The activists are seemingly getting more restless. In recent weeks a number of hedge funds have shown increasing inclination to stir things up in corporate boardrooms.
Or have they?
On Thursday CVR Energy rejected Carl Icahn’s offer to acquire the refiner for $30 per share, asserting it “is inadequate and not in the best interests of its stockholders.”
Icahn, who owns 14.5 percent of the shares, is opposing CVR’s plan to sell part of its CVR Partners subsidiary and pay a special dividend to shareholders. Rather, he called on the company to find a buyer. He then made his acquisition offer and even promised to pay the cash difference if another bidder came along and offered more money.
Last week Starboard Value, which enjoyed a very busy 2011, launched a proxy fight against AOL, nominating five directors to the Internet company’s board of directors.
This move came on the heels of Wausau Paper’s agreement to nominate two directors with expertise in the tissue and paper industry recommended by Starboard.
Last month, Dan Loeb’s Third Point said it would nominate four directors to Yahoo’s board.
Even John Paulson, not usually associated with activist investing, jumped into the fray. Last month he fired off a letter to insurer Hartford Financial Services Group, urging it to spin off its property and casualty business.
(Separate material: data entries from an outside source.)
DFT results

Q: What does r2SCAN give for the (10-2) CaO6Sr2Te surface (P21/c, monoclinic)?
A: The surface energy γ is 1.31 J/m^2.

Q: What does r2SCAN+rVV10 give for BaTi3SbAs3 (Fmmm)?
A: The mean atomic volume is 21.7 A^3/atom.

Q: What does r2SCAN+rVV10 give for BaHfSe3 (Cmcm)?
A: The formation energy is -1.91 eV per atom.

Task: estimate the r2SCAN result for C3Nb2Zr2 (C2/m, monoclinic).
Answer: ρ_calc 6.95 g cm⁻³, E_compound − E_competing phases -7 meV atom⁻¹, cohesive energy 7.56 eV per atom and N(E_F) 0.30 per eV per atom

Task: estimate the r2SCAN result for AgRh5Sn2 (Pbam, orthorhombic).
Answer: calculated band gap 0.00 eV

Q: What does r2SCAN give for TiTa2Au (P4/nmm)?
A: The ρ_calc is 14.45 g cm⁻³, the E_compound − E_competing phases is 27 meV atom⁻¹, the cohesive energy is 6.22 eV per atom and the N(E_F) is 1.05 per eV per atom.

Q: What does r2SCAN give for the (170) La3Si surface (Cmcm, orthorhombic)?
A: The surface energy γ is 0.85 J/m^2.

Q: What does r2SCAN give for Mg4O10Ti3 (C2, monoclinic)?
A: The ρ_calc is 3.56 g cm⁻³, the E_compound − E_competing phases is 40 meV atom⁻¹ and the cohesive energy is 6.07 eV per atom.

Q: What does r2SCAN give for the (011) NiScSi2Ti surface (Pmmn, orthorhombic) (spin polarisation off)?
A: The surface energy γ is 1.76 J/m^2.

Task: estimate the HSE06, as a correction to r2SCAN result for the (-112) surface of Y2HfO5 (P-1) (against: GaAs).
Answer: ionisation energy calculated with HSE06 7.04 eV and depth of the HSE06 conduction band minimum below the vacuum level 1.34 eV

Q: What does r2SCAN give for Y2ThSiON4 (I4/mcm)?
A: The G is 127 GPa and the Young's modulus is 314 GPa.

Task: estimate the r2SCAN, against HSE06's band edges result for interstitial H in Cu2BeSiTe4 (Pc).
Answer: donor ionization energy 0.97 eV, deepest defect energy level (above the VBM or below the CBM, whichever is closer) 0.35 eV, acceptor ionization energy ΔE_A from the valence band edge 0.35 eV and formation energy of interstitial H⁺ with the Fermi level at the valence band maximum 1.46 eV

Task: estimate the r2SCAN+rVV10 result for S4SrZn3 (I-42m, tetragonal).
Answer: G 19 GPa and Young's modulus 51.1 GPa

Experiment gives KS2Tb (R-3m) a volume of 25.94 Å³/atom (295 K, diffraction).
Task: estimate the r2SCAN result for KS2Tb (R-3m, rhombohedral).
Answer: mean atomic volume 26.1 A^3/atom

Q: What does r2SCAN give for the (100) B2Pd5 surface (C2/c, monoclinic)?
A: The surface energy γ is 1.58 J/m^2.

Task: estimate the a learned potential, on slabs that it relaxed and DFT didn't result for tin monoxide (P213, cubic).
Answer: average surface energy of the equilibrium crystal shape from slabs relaxed with a machine-learned potential rather than DFT 0.58 J/m^2, area fraction of the dominant facet family in the Wulff shape (MLIP-relaxed slabs, no DFT relaxation) 36 %, flatness of the Wulff polyhedron based on surface slabs relaxed only with a machine-learned force field 1, elongation of the Wulff polyhedron based on surface slabs relaxed by a machine-learned force field instead of DFT 1 and ECS sphericity from MLFF-relaxed slabs without DFT relaxation 0.97

Q: What does r2SCAN+rVV10 give for the (001) surface of LiAlS2 (P-4m2) (remark: may be polar)?
A: The surface energy γ is 1.56 J/m^2.

Task: estimate the r2SCAN+rVV10 result for HfN6Re2 (Pbcn, orthorhombic).
Answer: net spin moment 0.00 μ_B/atom

Q: What does r2SCAN give for KP4Pa2Sc (R-3m, rhombohedral)?
A: The bulk modulus B is 70 GPa.

Q: What does r2SCAN+rVV10 give for Hf6Ge7Se7 (Amm2)?
A: The net spin moment is 0.00 μ_B/atom.

Task: estimate the r2SCAN result for Co4Fe3Si (Im-3m, cubic).
Answer: bulk modulus B 209 GPa

Q: What does r2SCAN+rVV10 give for KAuTe (P63/mmc)?
A: The net spin moment is 0.00 μ_B/atom.

Task: estimate the r2SCAN result for H in an interstitial position in GaSc2Si2 (P4/mbm, tetragonal).
Answer: E_b of one added H atom -0.56 eV, relaxation volume Ω_rel of an interstitial hydrogen atom 2.9 Å³ and ΔM_tot of the cell on adding one H atom 0.00 Bohr magnetons

Task: estimate the r2SCAN result for Be2Mo (P63/mmc, hexagonal).
Answer: lowest energy change on exchanging the positions of two dissimilar atoms 4.29 eV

Since then the stock has climbed about 4 percent.
While it seems like hedge funds have stepped up their activist activity, the overall data does not agree.
“There’s been some high-profile activism/proxy fight announcements by hedge funds of late but we’re at about the same pace/slightly less than the same period last year,” says John Laide, president and senior product manager at FactSet. He counts 27 new activist campaigns so far this year, down 25 percent from 36 during the same period in 2011.
This continues a longer-term trend. In 2011, there were 46 proxy fights launched by hedge funds, down from 51 the prior year, 58 in 2009 and 72 in 2008.
What’s more, just 13 went the distance in 2011, or just 29.2 percent of the total initiated, compared with 22 that went the distance in 2010, or 43.1 percent of the total launched.
In fact, between 2006 and 2009 typically 29 to 33 proxy fights went the distance, which virtually each year worked out to about half of the number initiated by hedge funds.
So, what accounts for both the recent decline in the number and percentage of proxy fights that have gone all the way?
Two things: One, more companies are willing to come to a negotiated solution, like Wausau Paper did. And two, more hedge funds have shown they have more bluster than brawn.
That’s too bad for those who think proxy fights make for great spectator sport.